• [Work instruction]:
Read the text on the Maroochydore waste system and answer these questions, please, marking your answers 1., 2. and 3.
1. How long is the system of underground vacuum pipes?
2. How much will the waste system cost?
3. In which decade did Envac invent underground automated waste collection?

• [Exercise passage]:
※

Replacing traditional wheelie bins, the system will transport waste from commercial buildings and apartments at up to 70kmh through a 6.5km system of underground vacuum pipes located beneath the city centre to a central waste collection station. The system will collect three waste streams including general, organic and recyclable waste.

Sunshine Coast Mayor, Mark Jamieson, said the waste system would be installed in stages over the coming decade and would make the 53- hectare Maroochydore City Centre one of the cleanest and greenest cities in the country.

“I’m very proud the Sunshine Coast is leading the charge in Australia with this innovative waste collection solution, and I’m sure other cities and major urban projects will soon be following in our footsteps,” Mr Jamison said.

“The rubbish revolution means that city workers and residents will never have to walk past rows of wheelie bins or be woken early by noisy garbage trucks in the Maroochydore City Centre.

“Common aspects of waste collection such as odours and vermin will be avoided, and the costs of daily street cleaning will be reduced.

“As well as making our city heart more attractive, this technology has a track record of increasing recycling rates, so our natural environment will benefit too.

“The waste system will cost $21 million, which will be fully recovered from occupants of the CBD over the life of the system.”

Using vacuum technology to control waste

Envac, which invented underground automated waste collection in the 1960s, will handle the waste of over 2,000 apartments, retail outlets and commercial spaces in Maroochydore, with each building including at least three waste inlets for organic, recyclable and general waste.

Public areas will also have their own waste inlets, enabling the new city streets, parks and plazas to be effectively serviced by the new technology and avoiding overflowing bins.

Users discard their waste as usual in Envac’s self-emptying waste inlets—which look the same as other bins—with the waste stored in a sealed compartment below ground until the vacuum pump is activated at the central waste facility, usually twice each day.

※

• [Recorded information]:
(138 to 143 atoms): 27 to 108 s each on 16 vCPUs (AMD EPYC).", "anneals by molecular dynamics, and relaxations with a learned potential, and not DFT, 2 runs (143 atoms): 157 to 158 s each on one shared H100.", "r²SCAN+rVV10 single point, with a search for lower electronic states, 5 runs (138 to 143 atoms): 55 to 391 s each on 16 vCPUs (AMD EPYC, Intel Xeon).", "r²SCAN+rVV10 search for a saddle in the DFT code, with the learned potential PET-MAD choosing the steps (143 atoms): 67 s on 16 vCPUs (Intel Xeon).", "rev-vdW-DF2 single point, with a search for lower electronic states (138 atoms): 82 s on 16 vCPUs (AMD EPYC).", "optB88-vdW single point, with a search for lower electronic states (138 atoms): 77 s on 16 vCPUs (AMD EPYC).", "HSE06-D3(BJ) single point, with a search for lower electronic states (138 atoms): 314 s on 16 vCPUs (Intel Xeon).", "ωB97M-V single point, with a search for lower electronic states (138 atoms): 744 s on 16 vCPUs (Intel Xeon).", "rev-vdW-DF2 single point of a molecule in the DFT code, with a search for lower electronic states, 2 runs (2 to 5 atoms): 15 to 16 s each on 8 vCPUs (AMD EPYC).", "optB88-vdW single point of a molecule in the DFT code, with a search for lower electronic states, 2 runs (2 to 5 atoms): 11 to 15 s each on 8 vCPUs (AMD EPYC).", "HSE06-D3(BJ) single point of a molecule in the DFT code, with a search for lower electronic states, 2 runs (2 to 5 atoms): 14 to 23 s each on 8 vCPUs (AMD EPYC).", "ωB97M-V single point of a molecule in the DFT code, with a search for lower electronic states, 2 runs (2 to 5 atoms): 35 to 38 s each on 8 vCPUs (AMD EPYC).", "rev-vdW-DF2 single points on 4 structures in the DFT code, with a search for lower electronic states (143 atoms): 424 s on 16 vCPUs (Intel Xeon).", "optB88-vdW single points on 4 structures in the DFT code, with a search for lower electronic states (143 atoms): 427 s on 16 vCPUs (Intel Xeon).", "HSE06-D3(BJ) single points on 4 structures in the DFT code, with a search for lower electronic states (143 atoms): 2,705 s on 16 vCPUs (Intel Xeon).", "ωB97M-V single points on 4 structures in the DFT code, with a search for lower electronic states (143 atoms): 5,556 s on 16 vCPUs (Intel Xeon).", "r²SCAN+rVV10 force constants by finite differences in the DFT code, 2 runs (138 to 143 atoms): 389 to 498 s each on 16 vCPUs (AMD EPYC, Intel Xeon).", "r²SCAN+rVV10 force constants by finite differences in the DFT code (5 atoms): 143 s on 8 vCPUs (AMD EPYC)."]}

※

• [Output below]:
1. 6.5km
2. $21 million
3. The 1960s